But death has always been a public event and attended with ritual.
that is the bit I dont understand about people saying how private a death is for the family...
no it isnt - there's the will and all the quarrelling that goes with that and probate ! - coroners and death certificates and all that fol-de-rol
more so now than ever
death was common - and not taboo - it clearly is nowadays
( sex was pretty common but also taboo so I dont think that commonalty or frequency was he determinant
where is our resident anthropologist ?
whereas now it is less common and clearly taboo
Kids went to Victorian funerals - usually in half-crepe because of the cost.
But death has always been a public event and attended with ritual.
that is the bit I dont understand about people saying how private a death is for the family...
no it isnt - there's the will and all the quarrelling that goes with that and probate ! - coroners and death certificates and all that fol-de-rol
more so now than ever
I think it depends on how much money the family wants to spend on the funeral.
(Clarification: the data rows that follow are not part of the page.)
Relaxed structures: Fm-3m Ag(111) on Fm-3m CaF2(111)

7 cells of Ag(111) on 4 of CaF2(111), with [3-1-2] along [10-1]; the film is strained by +0.5% and +0.5% in the plane and −0.2% along its normal. The learned potential PET-MAD placed the film on the substrate, for up to three pairs of terminations. DFT then relaxed up to 6 Å on each side of the interface, with the rest of the substrate held and the rest of the film rigid, and the same atoms of each slab alone.

The strained slab of Fm-3m Ag(111) alone (Ag35), relaxed in r2SCAN+rVV10:
35
Lattice="7.6747 0 0 -3.8374 6.6465 0 0 0 22.4" pbc="T T F"
Ag 2.927 0.929 6.51
Ag 5.669 1.878 6.513
Ag 0.735 2.831 6.514
Ag 3.476 3.777 6.512
Ag -1.461 4.727 6.513
Ag 1.284 5.678 6.508
Ag -3.652 6.628 6.514
Ag 6.213 0.296 8.864
Ag 1.282 1.245 8.864
Ag 4.021 2.196 8.86
Ag -0.91 3.142 8.861
Ag 1.83 4.093 8.862
Ag 4.572 5.044 8.864
Ag -0.361 5.992 8.86
Ag 4.572 0.615 11.199
Ag -0.362 1.565 11.199
Ag 2.379 2.514 11.199
Ag 5.12 3.464 11.199
Ag 0.186 4.413 11.199
Ag 2.927 5.363 11.199
Ag -2.006 6.312 11.199
Ag 2.931 0.931 13.541
Ag 5.672 1.88 13.541
Ag 0.738 2.83 13.541
Ag 3.479 3.779 13.541
Ag -1.454 4.729 13.541
Ag 1.287 5.678 13.541
Ag -3.647 6.628 13.541
Ag 6.218 0.299 15.893
Ag 1.284 1.249 15.893
Ag 4.025 2.198 15.893
Ag -0.908 3.148 15.893
Ag 1.833 4.097 15.893
Ag 4.574 5.047 15.893
Ag -0.36 5.996 15.893

Relaxed crystal structures

Na4Co3O8 (P1), relaxed in r2SCAN+U:
{"group": "P1", "cell": {"a": 5.284, "b": 5.375, "c": 6.786, "alpha": 107.02, "beta": 104.01, "gamma": 108.19}, "sites": [["Na", "1a", 0, 0, 0], ["Na", "1a", 0.1041, 0.6172, 0.1985], ["Na", "1a", 0.2496, 0.281, 0.4976], ["Na", "1a", 0.6447, 0.1568, 0.2712], ["Co", "1a", 0.3862, 0.9024, 0.7247], ["Co", "1a", 0.4821, 0.4876, 0.9978], ["Co", "1a", 0.7629, 0.7676, 0.4927], ["O", "1a", 0.0262, 0.5973, 0.5245], ["O", "1a", 0.1729, 0.1084, 0.7497], ["O", "1a", 0.3352, 0.741, 0.9409], ["O", "1a", 0.4027, 0.4153, 0.2368], ["O", "1a", 0.4984, 0.9715, 0.5111], ["O", "1a", 0.6283, 0.6953, 0.6987], ["O", "1a", 0.68, 0.2426, 0.9543], ["O", "1a", 0.8382, 0.8494, 0.2715]]}

Be5Co3O8 (C2), relaxed in r2SCAN+U:
{"group": "C2", "cell": {"a": 5.836, "b": 8.025, "c": 6.508, "beta": 116.63}, "sites": [["Co", "2a", 0, 0, 0], ["Co", "4c", 0.3762, 0.2451, 0.2391], ["Be", "2a", 0, 0.4922, 0], ["Be", "4c", 0.2474, -0.0011, 0.5154], ["Be", "4c", 0.393, 0.7466, 0.273], ["O", "4c", 0.1243, 0.1214, 0.293], ["O", "4c", 0.1541, 0.6091, 0.2399], ["O", "2b", 0, 0.8927, 0.5], ["O", "2b", 0, 0.3765, 0.5], ["O", "4c", 0.8024, 0.3685, 0.0471]]}

Be3Co2O5 (Cc), relaxed in r2SCAN+U:
{"group": "Cc", "cell": {"a": 9.688, "b": 5.119, "c": 7.538, "beta": 112.65}, "sites": [["Co", "4a", 0, 0.1644, 0], ["Co", "4a", 0.2082, 0.166, 0.4248], ["Be", "4a", 0.3952, 0.1805, 0.8188], ["Be", "4a", 0.5974, 0.1411, 0.2098], ["Be", "4a", 0.8037, 0.1697, 0.6133], ["O", "4a", 0.862, 0.1333, 0.1317], ["O", "4a", 0.0388, 0.2138, 0.5016], ["O", "4a", 0.2432, 0.2078, 0.8851], ["O", "4a", 0.4357, 0.1249, 0.2606], ["O", "4a", 0.6643, 0.1455, 0.6859]]}

CoGeO3 (Fddd), relaxed in r2SCAN+U:
{"group": "Fddd", "origin": 2, "cell": {"a": 6.026, "b": 7.73, "c": 17.892}, "sites": [["Co", "16g", 0.125, 0.125, 0.698], ["Ge", "16g", 0.125, 0.125, 0.0455], ["O", "16e", 0.9185, 0.125, 0.125], ["O", "32h", 0.6135, 0.382, 0.0248]]}

CoGeO3 (Fdd2), relaxed in r2SCAN+U:
{"group": "Fdd2", "cell": {"a": 5.682, "b": 8.774, "c": 16.877}, "sites": [["Co", "8a", 0, 0, 0.003], ["Co", "8a", 0, 0, 0.1715], ["Ge", "8a", 0, 0, 0.4984], ["Ge", "8a", 0, 0, 0.8307], ["O", "16b", 0.0055, 0.2865, 0.0062], ["O", "16b", 0.2521, 0.0381, 0.0798], ["O", "16b", 1.0067, 0.2303, 0.1705]]}

CoTcO3 (Fddd), relaxed in r2SCAN+U:
{"group": "Fddd", "origin": 2, "cell": {"a": 6.302, "b": 7.923, "c": 17.593}, "sites": [["Co", "16g", 0.125, 0.125, 0.7026], ["Tc", "16g", 0.125, 0.125, 0.0541], ["O", "16e", 0.8782, 0.125, 0.125], ["O", "32h", 0.611, 0.3783, 0.0278]]}

CaCoO2 (Fd-3m), relaxed in r2SCAN:
{"group": "Fd-3m", "origin": 2, "cell": {"a": 9.001}, "sites": [["Ca", "16c", 0, 0, 0], ["Co", "16d", 0.5, 0.5, 0.5], ["O", "32e", 0.2575, 0.2575, 0.2575]]}

Relaxed structures from a DFT study of a free-standing (010) film of 8 cation layers cut from antipolar orthorhombic (Pbca) ZrO2; indexed on a 10.1 × 5.3 × 5.1 Å cell, bare

They can include metastable forms, forms that only their symmetry keeps from distorting, and reference structures, such as a clean host or a free molecule. Many lattices were held, and may come from another functional. Learned potentials proposed many of the starting structures, and made any amorphous part.

A film (64 O and 32 Zr atoms), relaxed in r2SCAN+rVV10:
96
Lattice="5.0853 0 0 0 10.0684 0 0 0 34.5" pbc="T T F"
O 2.471 4.907 7.009
O 0.07 9.941 7.01
O 2.451 2.15 7.076
O 0.09 7.184 7.077
Zr 1.228 1.023 8.079
Zr 1.313 6.057 8.079
Zr 3.294 3.534 8.194
Zr 4.333 8.568 8.194
O 4.76 2.176 8.783
O 2.867 7.21 8.784
O 4.957 4.842 9.171
O 2.671 9.877 9.17
O 2.401 4.863 9.585
O 0.141 9.898 9.586
O 2.208 2.358 9.764
O 0.333 7.392 9.764
Zr 3.848 1.133 10.434
Zr 3.778 6.167 10.435
Zr 1.177 3.848 10.88
Zr 1.364 8.882 10.88
O 4.451 2.894 11.37
O 3.176 7.929 11.371
O 0.031 0.212 11.988
O 2.569 0.25 12.001
O 2.511 5.246 11.987
O 5.058 5.284 12.001
O 1.884 2.884 12.595
O 0.657 7.918 12.594
Zr 3.784 3.875 13.119
Zr 3.843 8.91 13.119
Zr 1.247 1.151 13.482
Zr 1.294 6.185 13.482
O 4.425 2.114 13.975
O 3.202 7.148 13.975
O 0.011 4.804 14.538
O 2.53 9.838 14.538
O 2.552 4.795 14.69
O 5.074 9.829 14.69
O 1.881 2.113 15.274
O 0.66 7.147 15.274
Zr 3.795 1.165 15.753
Zr 3.832 6.199 15.753
Zr 1.253 3.87 16.118
Zr 1.288 8.905 16.118
O 4.425 2.923 16.595
O 3.201 7.957 16.595
O 0.008 0.229 17.197
O 2.534 5.263 17.197
O 2.55 0.229 17.303
O 5.076 5.263 17.303
O 1.883 2.923 17.906
O 0.659 7.957 17.906
Zr 3.796 3.871 18.383
Zr 3.831 8.905 18.382
Zr 1.252 1.165 18.747
Zr 1.289 6.2 18.747
O 4.424 2.113 19.227
O 3.203 7.147 19.227
O 0.01 4.795 19.81
O 2.532 9.83 19.81
O 2.553 4.804 19.962
O 5.073 9.838 19.962
O 1.882 2.115 20.526
O 0.659 7.149 20.526
Zr 3.79 1.151 21.018
Zr 3.837 6.185 21.018
Zr 1.241 3.876 21.381
Zr 1.3 8.91 21.381
O 4.427 2.885 21.906
O 3.2 7.919 21.906
O 2.573 0.213 22.513
O 0.026 0.251 22.499
O 5.054 5.247 22.513
O 2.515 5.285 22.499
O 1.908 2.895 23.13
O 0.633 7.929 23.129
Zr 3.72 3.848 23.621
Zr 3.907 8.882 23.62
Zr 1.305 1.134 24.066
Zr 1.236 6.168 24.066
O 4.751 2.358 24.736
O 2.876 7.393 24.736
O 4.944 4.864 24.915
O 2.684 9.899 24.914
O 2.414 4.843 25.33
O 0.128 9.878 25.331
O 2.217 2.177 25.717
O 0.324 7.211 25.716
Zr 0.752 3.535 26.307
Zr 1.79 8.569 26.306
Zr 3.77 1.024 26.422
Zr 3.857 6.059 26.421
O 4.992 2.153 27.424
O 2.636 7.187 27.424
O 5.016 4.911 27.491
O 2.611 9.945 27.491

A film (64 O and 32 Zr atoms), relaxed in r2SCAN+rVV10:
96
Lattice="5.0853 0 0 0 10.0684 0 0 0 34.5" pbc="T T F"
O 2.681 0.017 6.987
O 4.933 5.052 6.988
O 2.208 2.879 7.269
O 0.323 7.913 7.269
Zr 3.798 3.835 8.019
Zr 3.818 8.87 8.018
Zr 1.578 1.252 8.18
Zr 0.953 6.287 8.18
O 4.7 2.139 8.601
O 2.917 7.173 8.601
O 2.434 4.884 9.33
O 0.097 9.918 9.331
O 4.99 4.865 9.501
O 2.627 9.9 9.501
O 2.131 2.251 9.954
O 0.402 7.285 9.954
Zr 3.92 1.172 10.49
Zr 3.698 6.206 10.49
Zr 1.236 3.903 10.848
Zr 1.296 8.937 10.849
O 4.495 2.927 11.357
O 3.123 7.961 11.356
O 0.06 0.235 11.919
O 2.473 5.269 11.918
O 2.609 0.278 12.095
O 5.009 5.312 12.095
O 1.896 2.938 12.649
O 0.636 7.972 12.649
Zr 3.79 3.882 13.143
Zr 3.828 8.916 13.143
Zr 1.285 1.183 13.503
Zr 1.247 6.217 13.503
O 4.44 2.133 13.976
O 3.177 7.167 13.976
O 5.08 4.816 14.594
O 2.537 9.85 14.594
O 2.538 4.826 14.684
O 5.08 9.86 14.684
O 1.897 2.132 15.291
O 0.635 7.166 15.291
Zr 3.803 1.173 15.771
Zr 3.814 6.207 15.771
Zr 1.246 3.887 16.131
Zr 1.285 8.921 16.131
O 4.426 2.932 16.613
O 3.19 7.966 16.614
O 0.009 0.237 17.208
O 2.522 5.271 17.208
O 2.553 0.243 17.327
O 5.063 5.277 17.327
O 1.876 2.934 17.925
O 0.654 7.968 17.924
Zr 3.789 3.877 18.401
Zr 3.827 8.911 18.401
Zr 1.252 1.175 18.767
Zr 1.279 6.209 18.767
O 4.419 2.121 19.245
O 3.196 7.156 19.245
O 0.002 4.803 19.832
O 2.528 9.837 19.832
O 2.546 4.814 19.98
O 5.069 9.848 19.98
O 1.878 2.124 20.545
O 0.651 7.158 20.545
Zr 3.786 1.159 21.038
Zr 3.83 6.193 21.038
Zr 1.235 3.885 21.401
Zr 1.294 8.92 21.402
O 4.422 2.893 21.926
O 3.193 7.927 21.927
O 2.568 0.221 22.534
O 0.02 0.259 22.519
O 2.509 5.293 22.519
O 5.047 5.256 22.534
O 1.902 2.903 23.151
O 0.627 7.938 23.15
Zr 3.714 3.856 23.641
Zr 3.9 8.89 23.641
Zr 1.299 1.143 24.087
Zr 1.229 6.177 24.087
O 4.744 2.366 24.757
O 2.869 7.401 24.758
O 4.937 4.872 24.936
O 2.677 9.906 24.936
O 2.408 4.852 25.351
O 0.121 9.886 25.352
O 2.21 2.185 25.739
O 0.318 7.219 25.738
Zr 0.745 3.544 26.328
Zr 1.783 8.578 26.328
Zr 3.763 1.033 26.444
Zr 3.85 6.067 26.443
O 4.984 2.162 27.446
O 2.63 7.197 27.446
O 5.01 4.919 27.513
O 2.603 9.953 27.513

A film (64 O and 32 Zr atoms), relaxed in r2SCAN+rVV10:
96
Lattice="5.0853 0 0 0 10.0684 0 0 0 34.7" pbc="T T F"
O 1.842 6.914 7.002
O 4.56 4.713 7.102
O 1.773 9.815 7.112
O 2.001 2.718 7.369
Zr 2.674 8.328 8.045
Zr 0.639 5.885 8.151
Zr 3.462 3.607 8.282
Zr 1.335 1.153 8.42
O 4.266 7.196 8.742
O 4.58 2.034 8.841
O 2.197 4.926 9.339
O 2.662 9.895 9.544
O 1.716 7.39 9.693
O 4.762 4.796 9.772
O 0.183 9.898 9.754
O 2.172 2.334 10.073
Zr 3.477 6.26 10.538
Zr 3.914 1.069 10.684
Zr 1.133 3.872 11.025
Zr 1.403 8.983 11.092
O 3.422 8.013 11.529
O 4.511 2.837 11.587
O 2.41 5.254 12.013
O 0.05 0.232 12.236
O 2.596 0.247 12.241
O 4.965 5.304 12.286
O 1.891 2.929 12.822
O 0.761 7.916 12.764
Zr 3.776 3.867 13.302
Zr 3.886 8.891 13.359
Zr 1.271 1.19 13.696
Zr 1.233 6.161 13.679
O 3.212 7.125 14.138
O 4.441 2.142 14.195
O 2.523 4.806 14.848
O 5.065 4.788 14.787
O 2.55 9.845 14.753
O 0.012 9.845 14.897
O 0.638 7.162 15.444
O 1.894 2.119 15.496
Zr 3.812 6.19 15.941
Zr 3.804 1.165 15.963
Zr 1.239 3.873 16.316
Zr 1.297 8.906 16.319
O 4.429 2.917 16.815
O 3.201 7.957 16.786
O 0.013 0.226 17.403
O 2.521 5.259 17.381
O 2.555 0.229 17.511
O 5.063 5.271 17.511
O 1.877 2.927 18.118
O 0.66 7.952 18.099
Zr 3.789 3.869 18.587
Zr 3.832 8.901 18.585
Zr 1.28 6.196 18.95
Zr 1.252 1.168 18.952
O 4.421 2.114 19.435
O 3.2 7.143 19.423
O 0.003 4.793 20.017
O 2.53 9.827 20.014
O 2.546 4.806 20.164
O 5.07 9.836 20.164
O 1.879 2.112 20.734
O 0.653 7.15 20.724
Zr 3.787 1.15 21.222
Zr 3.831 6.184 21.221
Zr 1.236 3.874 21.586
Zr 1.296 8.91 21.584
O 4.423 2.884 22.111
O 3.195 7.918 22.107
O 2.569 0.211 22.718
O 0.022 0.25 22.703
O 5.048 5.248 22.718
O 2.51 5.284 22.703
O 1.904 2.895 23.336
O 0.628 7.928 23.332
Zr 3.715 3.848 23.825
Zr 3.902 8.882 23.823
Zr 1.301 1.134 24.272
Zr 1.231 6.168 24.271
O 4.746 2.359 24.941
O 2.871 7.393 24.939
O 4.939 4.864 25.121
O 2.68 9.898 25.12
O 2.41 4.844 25.536
O 0.124 9.879 25.536
O 2.211 2.177 25.922
O 0.321 7.212 25.92
Zr 0.747 3.537 26.513
Zr 1.786 8.571 26.512
Zr 3.766 1.026 26.626
Zr 3.853 6.06 26.625
O 4.987 2.154 27.629
O 2.632 7.189 27.628
O 5.011 4.913 27.698
O 2.606 9.946 27.697

A film (64 O and 32 Zr atoms), relaxed in r2SCAN+rVV10:
96
Lattice="5.0853 0 0 0 10.0684 0 0 0 34.6" pbc="T T F"
O 4.938 5.023 7.021
O 2.688 10.057 7.021
O 2.213 2.849 7.301
O 0.328 7.883 7.301
Zr 3.802 3.806 8.052
Zr 3.825 8.841 8.052
Zr 1.585 1.223 8.213
Zr 0.957 6.257 8.213
O 4.706 2.112 8.636
O 2.921 7.146 8.635
O 2.438 4.857 9.362
O 0.104 9.891 9.362
O 4.993 4.84 9.534
O 2.634 9.875 9.534
O 2.136 2.226 9.986
O 0.407 7.26 9.987
Zr 3.926 1.15 10.522
Zr 3.702 6.184 10.522
Zr 1.241 3.877 10.881
Zr 1.301 8.911 10.881
O 4.499 2.905 11.389
O 3.129 7.939 11.389
O 0.067 0.214 11.95
O 2.476 5.248 11.949
O 2.615 0.257 12.128
O 5.013 5.291 12.128
O 1.903 2.918 12.681
O 0.64 7.952 12.681
Zr 3.795 3.865 13.175
Zr 3.834 8.9 13.176
Zr 1.293 1.164 13.535
Zr 1.251 6.198 13.535
O 4.449 2.117 14.008
O 3.18 7.151 14.008
O 5.085 4.8 14.628
O 2.545 9.835 14.628
O 2.542 4.808 14.713
O 0.002 9.842 14.713
O 1.905 2.116 15.323
O 0.64 7.15 15.324
Zr 3.815 1.16 15.801
Zr 3.815 6.194 15.801
Zr 1.251 3.87 16.163
Zr 1.294 8.904 16.162
O 4.433 2.919 16.645
O 3.197 7.953 16.645
O 0.023 0.227 17.234
O 2.522 5.261 17.234
O 2.566 0.227 17.366
O 5.065 5.261 17.366
O 1.891 2.919 17.955
O 0.655 7.953 17.955
Zr 3.794 3.87 18.437
Zr 3.836 8.904 18.437
Zr 1.272 1.16 18.799
Zr 1.273 6.194 18.799
O 4.448 2.116 19.277
O 3.183 7.15 19.276
O 0 4.808 19.887
O 2.546 9.842 19.887
O 2.543 4.8 19.972
O 0.003 9.834 19.972
O 1.908 2.116 20.592
O 0.639 7.15 20.592
Zr 3.836 1.164 21.065
Zr 3.795 6.198 21.065
Zr 1.253 3.865 21.425
Zr 1.293 8.899 21.424
O 4.447 2.917 21.92
O 3.184 7.951 21.919
O 0.074 0.256 22.472
O 2.472 5.29 22.472
O 2.611 0.214 22.65
O 5.02 5.248 22.651
O 1.958 2.904 23.211
O 0.588 7.938 23.211
Zr 3.786 3.876 23.719
Zr 3.846 8.911 23.719
Zr 1.386 1.149 24.078
Zr 1.161 6.183 24.078
O 4.681 2.225 24.614
O 2.952 7.259 24.614
O 2.453 4.84 25.066
O 0.094 9.873 25.065
O 4.983 4.856 25.238
O 2.649 9.891 25.238
O 2.167 2.111 25.964
O 0.382 7.145 25.965
Zr 4.131 1.222 26.388
Zr 3.503 6.256 26.387
Zr 1.263 3.805 26.548
Zr 1.286 8.839 26.547
O 4.759 2.848 27.299
O 2.875 7.883 27.298
O 2.4 5.021 27.579
O 0.151 10.056 27.579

I went to one 20 years ago where the whole family were in lots of undertaker's cars.
For my mum's we all went in our own cars as my dad didn't want to spend silly money.
Whatever people do, I don't call it 'parading the body'.
For my mum's we all went in our own cars as my dad didn't want to spend silly money.
Whatever people do, I don't call it 'parading the body'.
People all deal with death differently.
My mum died in January 1996 - I have never been to visit the grave even though it is not far away.
My dad died August 2004 and was cremated. The next year we took him out in the car and left his ashes in Loch Earn. We went via McDonalds and I was car sick. I have never been back to the Loch but my brother visited earlier this year.
I am not having a funeral service and have stated so in my will.
I know that it may just be me that is 'odd' but that would be nothing new.